On Thursday we went to another instalment of the Tete a Tete opera festival. This time the party included the librettist of my new opera. We are currently mid collaboration so the operas in the festival gave rise to extensive discussion about what opera was and what we intended.
The first part consisted of 4 short operas from their forthcoming programme, Blind Date. The full programme will include 6 short operas all fully staged, here we saw 2 staged and 2 done in concert. Perhaps the most successful was the first, Feathered Friend in which a parrott (played by soprano Stephanie Corley, with a glove puppet on her hand), revealed the truth about a cheating wife (Susdan Atherton). Husband, Damian Thantrey, had such a close relationship with the parrott that the opera could easily have slipped into anthropomorphic surrealism. It didn't and perhaps it would have been even better if it had. My only reservation was that we laughed at the antics of the parrott but not at the parrott's music.
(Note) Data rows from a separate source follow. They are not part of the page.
amorphous InGaZnO4, O atom (bonded to 1 In, 1 Ga and 2 Zn; 3.21 Å from the defect) at an O vacancy holding one H (charge -1; as H on metal; the missing O was bonded to 1 In and 2 Ga; nearest metals Ga at 1.5 Å, Zn at 1.6 Å, Zn at 2.3 Å, Ga at 2.5 Å and Ga at 3.0 Å); r²SCAN (remark: such values missed their lab check; a learned potential made the glass; metals trap two of the electrons, and in HSE06 such forms are almost never as stable as charge +1); quadrupole coupling C_Q of ¹⁷O: -1.58 MHz; field-gradient asymmetry η: 0.15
Formula	System	Theory	Remark	Result
NH on W(110)	-	r²SCAN+rVV10//rev-vdW-DF2	the same calculation in rev-vdW-DF2 missed its lab check	formation energy (against NH3(g) and H2(g)) -1.72 eV
fluorine incorporated in place of oxygen in the amorphous In2O3 network	O site, host d(O–In) = 2.17, 2.18, 2.29, 2.37 Å, E_F = E_CBM, μ = ½E(F2) and ½E(O2)	r²SCAN	a learned potential made the glass; not checked against measurements; one site in one model; in a larger cell the conduction band may take its electrons	formation energy (charge -1) 0.87 eV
First-principles data

DFT-LDA run on Zn2GaAl3O8 in P1, neutral Al-on-Zn antisite (site 2 of 2), 28-atom cell, from the pure elements (remark: doubtful: it includes the strain energy of another functional's geometry) finished: energy of formation = -1.93 eV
Computed values

At the r2SCAN meta-GGA level, SrGeO2S [Cmcm] shows an enthalpy of formation of -2.04 eV per atom.
At the r2SCAN+rVV10 level, BiIn2S4 [P4/nnc] shows a magnitude of the S quadrupole coupling constant of 9.14 MHz and a max. NQR freq. (S) of 4.68 MHz.
According to r2SCAN meta-GGA, Ag3Mg2O12P3 [C2/c] has a band gap pressure coefficient of 7.6 meV/GPa, a calculated volume deformation potential of the band gap aV of -0.87 eV, a calculated dE_g^dir/d ln V of -0.89 eV, a logarithmic derivative of the magnetic moment with respect to volume of -0.81 and a B of 114 GPa.
According to r2SCAN meta-GGA, AlH6K2Li [R-3m] has a mean K Bader volume of 19.5 Å^3, a mean Li Bader volume of 3.6 Å^3, a mean Al Bader volume of 4.6 Å^3 and a mean H Bader volume of 12.3 Å^3.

Calculated properties

According to DFT (PBEsol), Mg3FeSi2O8 (Pmc21) has a heat of formation of -2.6 eV/atom.

According to DFT (PBE), the (10-10) surface plane of anti-CdI2-type argentous oxide (film thickness 11.1 Å) has a WF of 5.1 eV.

According to PBE+D3(BJ), a sheet of PbSiAs2 (R3m) (thickness 1 layer) (remark: doubtful) has an ionization potential of 3.8 eV.

According to PBEsol+D3(BJ), cadmium at the indium position in a sheet of InGaO2 (25% Cd doping) (remark: doubtful) has a total magnetization of the cell of 0.125 μ_B and a maximum atom-resolved spin moment of 0.029 μ_B.

At the SevenNet-0 (machine-learned potential) level, YScN2 (C2/m) shows a heat of formation of -1.8 eV/atom.

According to DFT (PBEsol), indium at the tin position in Y2Al3SnSi (Cm) (1 in every 4 substituted) has a unit-cell parameter a of 10.40 angstrom, a lattice constant b of 4.111 angstrom, a unit-cell edge length c of 6.780 angstrom, a mean distance between the dopant and its 9 nearest neighbours of 2.917 angstrom and a change in cell volume per atom of 0.011 %.

According to r2SCAN meta-GGA, Ge substituting for In (next to 1 As and 3 Sb) in In2AlAsSb2 (P3m1) (under +2% of biaxial strain in the (0001) plane (on the ordered crystal's own axes), 1 in 8) (remark: doubtful: it includes the strain energy of another functional's geometry) has an energy of substitution of 1.1 eV.

According to DFT (PBEsol), a (0001) film of Ti3In (about 7 Å thick, with tin in place of the outermost indium) has a WF of 4.3 eV.

According to DFT (PBE), the (10-10) surface plane of MoN (molybdenum mononitride) (P63/mmc) (film thickness 9.8 Å) (remark: doubtful: it includes the strain energy of another functional's geometry) has a surface energy of 2.0 J/m^2.

In experiments on Sc2O3 (cubic, Ia-3), the band gap is 6.0 eV. At the HSE03 level, Sc2O3 (scandium(III) oxide) (R-3c) shows a calculated Eg of 5.8 eV.

According to r2SCAN meta-GGA, the (110) surface plane of W2Mo (Cmme) (film thickness 5.1 Å) (remark: doubtful: it includes the strain energy of another functional's geometry) has a surface energy of 3.5 J/m^2.

At the MACE-MPA-0+D3(BJ) (machine-learned potential) level, the (11-20) surface plane of LaLuO3 (lanthanum lutetium oxide) (P3m1) (film thickness 3.8 Å) shows a surface energy of 1.3 J/m^2.

At the DFT (PBEsol) level, a (110) film of CuSe (copper monoselenide) (about 8 Å thick, with oxygen in place of the outermost selenium) shows a mean nearest-neighbour distance of 2.029 angstrom, a thickness between the outermost atoms of 4.565 angstrom and a substituent–host nearest-neighbor distance in the film of 1.893 angstrom.

According to PET-OMat-S (machine-learned potential), a neutral hafnium interstitial in Hf2SSe3 (P3m1) (relative to the pure elements, supercell of 24 atoms) (remark: doubtful: it includes the strain energy of another functional's geometry) has a formation enthalpy of -1.0 eV.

The middle two 'operas' were as yet unstaged, but seemed to be the ones most in need of it. Neither was overtly dramatic and both seemed to have librettos and music which were closer to choral music or vocal ensemble than dramatic opera. I will be interested in seeing what they look like in their ultimate form this autumn.
The final opera was both more dramatic in form and well staged. A curious fantasy about a Russian man searching for a new childhood nanny figure. Damian Thantrey was wonderfully amusing and touching in the main role.
After the interval we had The Girl Who Liked to Be Thrown Around, a monologue sung by Natalie Raybould, really a series of intercut monologues from the same character. A trashy girl who liked dodgy men. A brilliant short idea, it did rather go one to long, she made a few too many phone calls to her friend and watched the film Now Voyager once or twice too often. Still Raybould certainly impressed and I would like to see her in stronger material.
The final event was not opera, just cabaret; a lively and imaginative sax player called Jason Yarde, who is currently an LSO Sound Adventure Artist.